Exercise description:
From the records below, please repeat exactly the line that has "S 1.901 1.097 35.974", the line that has "S 1.945 1.123 35.51", and every line between them, and nothing else.

The data:
Relaxed structures: InGaSSe

Sheets with different numbers of (0001) layers were taken from layered InGaSSe, stacked as in the bulk. Indices refer to the conventional cell of the ordered crystal (P3m1). Each sheet stands free in vacuum, and its atoms and in-plane lattice relaxed.

InGaSSe (P3m1), relaxed in HSE06+D3 (VASP):
{"group": "P3m1", "cell": {"a": 3.801, "c": 8.263}, "sites": [["Ga", "1b", "1/3", "2/3", 0.3086], ["In", "1b", "1/3", "2/3", 0.9915], ["S", "1a", 0, 0, 0.426], ["Se", "1c", "2/3", "1/3", 0.8252]]}

InGaSSe (P3m1), relaxed in rVV10 (our DFT code):
{"group": "P3m1", "cell": {"a": 3.897, "c": 8.001}, "sites": [["Ga", "1b", "1/3", "2/3", 0.3168], ["In", "1b", "1/3", "2/3", 0.9845], ["S", "1a", 0, 0, 0.4398], ["Se", "1c", "2/3", "1/3", 0.8102]]}

InGaSSe (P3m1), relaxed in r2SCAN+D3(BJ)-ATM (our DFT code):
{"group": "P3m1", "cell": {"a": 3.803, "c": 8.17}, "sites": [["Ga", "1b", "1/3", "2/3", 0.3104], ["In", "1b", "1/3", "2/3", 0.9905], ["S", "1a", 0, 0, 0.4293], ["Se", "1c", "2/3", "1/3", 0.8211]]}

A sheet of InGaSSe (P3m1), 1 layer, relaxed in HSE06+D3 (VASP):
4
Lattice="3.7996 0 0 -1.8998 3.2906 0 0 0 18.0398" pbc="T T F"
Se 0 2.194 6.533
In 0 0 7.91
Ga 0 0 10.534
S 1.9 1.097 11.512

A sheet of InGaSSe (P3m1), 1 layer, relaxed in rVV10 (our DFT code):
4
Lattice="3.8721 0 0 -1.9361 3.3533 0 0 0 18.0398" pbc="T T F"
Se 0 2.236 6.485
In 0 0 7.897
Ga 0 0 10.555
S 1.936 1.118 11.552

A sheet of InGaSSe (P3m1), 1 layer, relaxed in r2SCAN+D3(BJ) (our DFT code):
4
Lattice="3.7949 0 0 -1.8974 3.2865 0 0 0 18.0398" pbc="T T F"
Se 0 2.191 6.529
In 0 0 7.918
Ga 0 0 10.531
S 1.897 1.095 11.512

A sheet of InGaSSe (P3m1), 1 layer, relaxed in r2SCAN+D3(BJ)-ATM (our DFT code):
4
Lattice="3.7964 0 0 -1.8982 3.2878 0 0 0 18.0398" pbc="T T F"
Se 0 2.192 6.53
In 0 0 7.918
Ga 0 0 10.531
S 1.898 1.096 11.511

A sheet of InGaSSe (P3m1), 2 layers, relaxed in HSE06+D3 (VASP):
8
Lattice="3.8005 0 0 -1.9003 3.2914 0 0 0 26.0384" pbc="T T F"
Se 0 2.194 6.37
In 0 0 7.747
Ga 0 0 10.37
S 1.9 1.097 11.343
Se 0 2.194 14.699
In 0 0 16.073
Ga 0 0 18.697
S 1.9 1.097 19.674

A sheet of InGaSSe (P3m1), 2 layers, relaxed in rVV10 (our DFT code):
8
Lattice="3.8821 0 0 -1.941 3.362 0 0 0 26.0384" pbc="T T F"
Se 0 2.241 6.471
In 0 0 7.877
Ga 0 0 10.535
S 1.941 1.121 11.528
Se 0 2.241 14.51
In 0 0 15.915
Ga 0 0 18.574
S 1.941 1.121 19.563

A sheet of InGaSSe (P3m1), 2 layers, relaxed in r2SCAN+D3(BJ) (our DFT code):
8
Lattice="3.797 0 0 -1.8985 3.2883 0 0 0 26.0384" pbc="T T F"
Se 0 2.192 6.461
In 0 0 7.849
Ga 0 0 10.461
S 1.899 1.096 11.437
Se 0 2.192 14.601
In 0 0 15.987
Ga 0 0 18.599
S 1.899 1.096 19.578

A sheet of InGaSSe (P3m1), 2 layers, relaxed in r2SCAN+D3(BJ)-ATM (our DFT code):
8
Lattice="3.7993 0 0 -1.8996 3.2903 0 0 0 26.0384" pbc="T T F"
Se 0 2.194 6.438
In 0 0 7.825
Ga 0 0 10.438
S 1.9 1.097 11.414
Se 0 2.194 14.624
In 0 0 16.01
Ga 0 0 18.623
S 1.9 1.097 19.601

A sheet of InGaSSe (P3m1), 4 layers, relaxed in HSE06+D3 (VASP):
16
Lattice="3.801 0 0 -1.9005 3.2918 0 0 0 42.0356" pbc="T T F"
Se 0 2.195 6.07
In 0 0 7.448
Ga 0 0 10.07
S 1.901 1.097 11.043
Se 0 2.195 14.383
In 0 0 15.757
Ga 0 0 18.379
S 1.901 1.097 19.351
Se 0 2.195 22.684
In 0 0 24.058
Ga 0 0 26.68
S 1.901 1.097 27.652
Se 0 2.195 31.001
In 0 0 32.375
Ga 0 0 34.998
S 1.901 1.097 35.974

A sheet of InGaSSe (P3m1), 4 layers, relaxed in rVV10 (our DFT code):
16
Lattice="3.8903 0 0 -1.9452 3.3691 0 0 0 42.0356" pbc="T T F"
Se 0 2.246 6.518
In 0 0 7.92
Ga 0 0 10.578
S 1.945 1.123 11.567
Se 0 2.246 14.51
In 0 0 15.91
Ga 0 0 18.568
S 1.945 1.123 19.55
Se 0 2.246 22.482
In 0 0 23.883
Ga 0 0 26.54
S 1.945 1.123 27.523
Se 0 2.246 30.467
In 0 0 31.868
Ga 0 0 34.527
S 1.945 1.123 35.51

A sheet of InGaSSe (P3m1), 4 layers, relaxed in r2SCAN+D3(BJ) (our DFT code):
16
Lattice="3.7984 0 0 -1.8992 3.2896 0 0 0 42.0356" pbc="T T F"
Se 0 2.193 6.337
In 0 0 7.724
Ga 0 0 10.335
S 1.899 1.097 11.311
Se 0 2.193 14.472
In 0 0 15.856
Ga 0 0 18.467
S 1.899 1.097 19.441
Se 0 2.193 22.596
In 0 0 23.98
Ga 0 0 26.591
S 1.899 1.097 27.565
Se 0 2.193 30.722
In 0 0 32.107
Ga 0 0 34.72
S 1.899 1.097 35.698

A sheet of InGaSSe (P3m1), 4 layers, relaxed in r2SCAN+D3(BJ)-ATM (our DFT code):
16
Lattice="3.8018 0 0 -1.9009 3.2924 0 0 0 42.0356" pbc="T T F"
Se 0 2.195 6.269
In 0 0 7.654
Ga 0 0 10.267
S 1.901 1.097 11.242
Se 0 2.195 14.446
In 0 0 15.829
Ga 0 0 18.443
S 1.901 1.097 19.416
Se 0 2.195 22.618
In 0 0 24.002
Ga 0 0 26.616
S 1.901 1.097 27.589
Se 0 2.195 30.794
In 0 0 32.178
Ga 0 0 34.791
S 1.901 1.097 35.768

Output for this exercise:
S 1.901 1.097 35.974

A sheet of InGaSSe (P3m1), 4 layers, relaxed in rVV10 (our DFT code):
16
Lattice="3.8903 0 0 -1.9452 3.3691 0 0 0 42.0356" pbc="T T F"
Se 0 2.246 6.518
In 0 0 7.92
Ga 0 0 10.578
S 1.945 1.123 11.567
Se 0 2.246 14.51
In 0 0 15.91
Ga 0 0 18.568
S 1.945 1.123 19.55
Se 0 2.246 22.482
In 0 0 23.883
Ga 0 0 26.54
S 1.945 1.123 27.523
Se 0 2.246 30.467
In 0 0 31.868
Ga 0 0 34.527
S 1.945 1.123 35.51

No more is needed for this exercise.